Step 2 – Get out those highlighters
This step probably should be called “understanding the changes,” but it amounts to the same thing. Before you can do anything constructive, you need to understand what you’ve got to play with. In our case, we ran through all 918 pages and flagged every data element that was new. Stuff that got moved from one place to another, or is now called something different… all of that can be handled by creating a good map from the old dataset to the new. It’s a pain, sure, but it’s not exactly difficult.
Understanding what’s new allows you to figure out what additional insights you may be able to bring to the product.

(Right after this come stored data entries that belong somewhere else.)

Simulation summary

PBE run on W3HfO8 (space group C2/m) (remark: doubtful: it includes the strain energy of another functional's geometry) finished: energy of formation = -2.1 eV per atom
rev-vdW-DF2 run on Ge2Sc2Se5 (space group P-3m1), sheet, 1 layer finished: energy of formation = -1.0 eV per atom
r2SCAN run on TiCs2BrICl4 (space group I4mm) (remark: doubtful: it includes the strain energy of another functional's geometry) finished: energy of formation = -2.0 eV per atom
r2SCAN run on chalcopyrite silver aluminum diselenide (remark: doubtful: it includes the strain energy of another functional's geometry) finished: energy of formation = -0.7 eV per atom
PW91 run on CuScSi (space group P-62m) (remark: doubtful: it includes the strain energy of another functional's geometry) finished: energy of formation = -0.7 eV per atom
PBE run on AlYLiSi2 (space group Imm2) finished: energy of formation = -0.4 eV per atom
PBE run on Ru3CoSi8 (space group Pm-3m) (remark: doubtful: it includes the strain energy of another functional's geometry) finished: energy of formation = -0.3 eV per atom
PET-OMAD-S (machine-learned potential) run on As2Se3 (arsenic(III) selenide) (space group C2/m) (remark: doubtful: it includes the strain energy of another functional's geometry) finished: energy of formation = -0.1 eV per atom [experimental value: As2Se3 (monoclinic, P21/c): formation enthalpy = -102.5 kJ/mol (298.15 K)]
PBEsol run on BaSrHfTiO6 (space group P4/nmm) finished: energy of formation = -3.3 eV per atom
SevenNet-l3i5+D3(BJ) (machine-learned potential) run on KRb2AsCl3F3 (space group Fmm2) finished: energy of formation = -2.1 eV per atom
PET-OMat-S (machine-learned potential) run on ordered Ga0.6Al0.2In0.2As0.2Sb0.8 (space group Cm) finished: energy of formation = -0.2 eV per atom
MACE-MPA-0 (machine-learned potential) run on SnTiSrBaO6 (space group F-43m) finished: energy of formation = -2.8 eV per atom
PBEsol run on ordered In0.4Ga0.4Al0.2As (space group R3m) finished: energy of formation = -0.3 eV per atom
MACE-MPA-0+D3(BJ) (machine-learned potential) run on BiSbI6 (space group P312) finished: energy of formation = -0.8 eV per atom
LDA run on ordered Ga1.5Al0.5BP3 (space group Cm) (remark: doubtful: it includes the strain energy of another functional's geometry) finished: energy of formation = -0.3 eV per atom
r2SCAN run on Ca2GeO4 (dicalcium germanate) (space group P2_1/c) (remark: doubtful: it includes the strain energy of another functional's geometry) finished: energy of formation = -2.8 eV per atom
PBE run on NiLiSSe (space group P3m1) (remark: doubtful: it includes the strain energy of another functional's geometry) finished: energy of formation = -0.6 eV per atom
PBE run on Nb3AsP2 (space group C2) finished: energy of formation = -0.9 eV per atom
PBEsol run on ordered CdS0.5Se0.375Te0.125 (space group Pm) (remark: doubtful: it includes the strain energy of another functional's geometry) finished: energy of formation = -0.5 eV per atom
r2SCAN run on AgBa2Sb (space group Fm-3m) (remark: doubtful: it includes the strain energy of another functional's geometry) finished: energy of formation = -0.9 eV per atom
LDA run on scandium orthoaluminate perovskite (space group Pnma) (remark: doubtful: it includes the strain energy of another functional's geometry) finished: energy of formation = -3.8 eV per atom
PBEsol run on YSc6N7 (space group C2/m) finished: energy of formation = -2.0 eV per atom
PBE run on Pb2CGe (space group P6_3mc) finished: energy of formation = 1.0 eV per atom
r2SCAN run on CsKAgSbCl6 (space group F-43m) (remark: doubtful: it includes the strain energy of another functional's geometry) finished: energy of formation = -1.5 eV per atom
PBEsol run on ordered Sr1.5Ca1.5Hg2 (space group Amm2) finished: energy of formation = -0.5 eV per atom
PBEsol run on CoFeP (space group P-62m) finished: energy of formation = -0.6 eV per atom
PBE run on Si3AsP2, freestanding sheet finished: energy of formation = -0.1 eV per atom
r2SCAN run on ordered GeSb2Se0.5Te3.5 (space group Cm), freestanding sheet, 1 monolayer (remark: doubtful: it includes the strain energy of another functional's geometry) finished: energy of formation = -0.1 eV per atom
PBE run on RhRu (space group R-3m) finished: energy of formation = 0.1 eV per atom
PET-OMat-S+D3(BJ) (machine-learned potential) run on SnPtS2Se2 (space group C2/m) finished: energy of formation = -0.4 eV per atom
PBE run on ordered AlAs0.5Sb0.5 (space group Pmm2) finished: energy of formation = -0.3 eV per atom
LDA run on Al2CrMnO4Cl4 (space group Fmm2) (remark: doubtful: it includes the strain energy of another functional's geometry) finished: energy of formation = -2.2 eV per atom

Step 3 – Determine what you want the end-tool to look like
Not all changes have to flow into your finished product. In my case that product is an online b2b database but your finished product may be an internal data warehouse, a flashy report, or something in between.
A change in the data can mean a change in the finished product, but it doesn’t have to. If you need to deal with an unexpected change very quickly, you can simply map the new data layout into the same form and format that your old processes can handle. In this case of the 5500, we have a few years to get ready so we’ll be looking to alter our front-end to display the new information and the insights we develop from it. We’ll be revamping the whole thing.
Step 4 – Get your hands on the new data as soon as possible
Even if you can’t get the full dataset early (and with a government source you certainly won’t), it may be possible to get your hands on a few sample records. Having just a few well populated sample records can allow you to test out any new processes and find any holes in your product well before you’d need to go to market. Treat your development team like a bunch of young doctors. Get them a cadaver to work on before they have to go hit the big-time with a million new records.
Step 5 – Check EVERYTHING
Once your development team tells you they’ve got the new system up and running, you’ve got to go check their work. Start with a single record exactly as it came to you from the data source. Then go look at that same record in the finished product, and make sure that all of the fields populated correctly. Don’t just check to see if they are populated, but make sure the correct values are in place as well. If the source data says a field should be $1,000,000 and your product shows $1,000, there’s an issue that you need to run down.
Once you’ve done that for a single record, do it 9 more times.
When the very data on which you’ve built your business is scheduled to undergo a big change, you need to be ready to change with it. It can seem intimidating, but if you take a deep breath and roll up your sleeves, you may find that there is much more opportunity than crisis.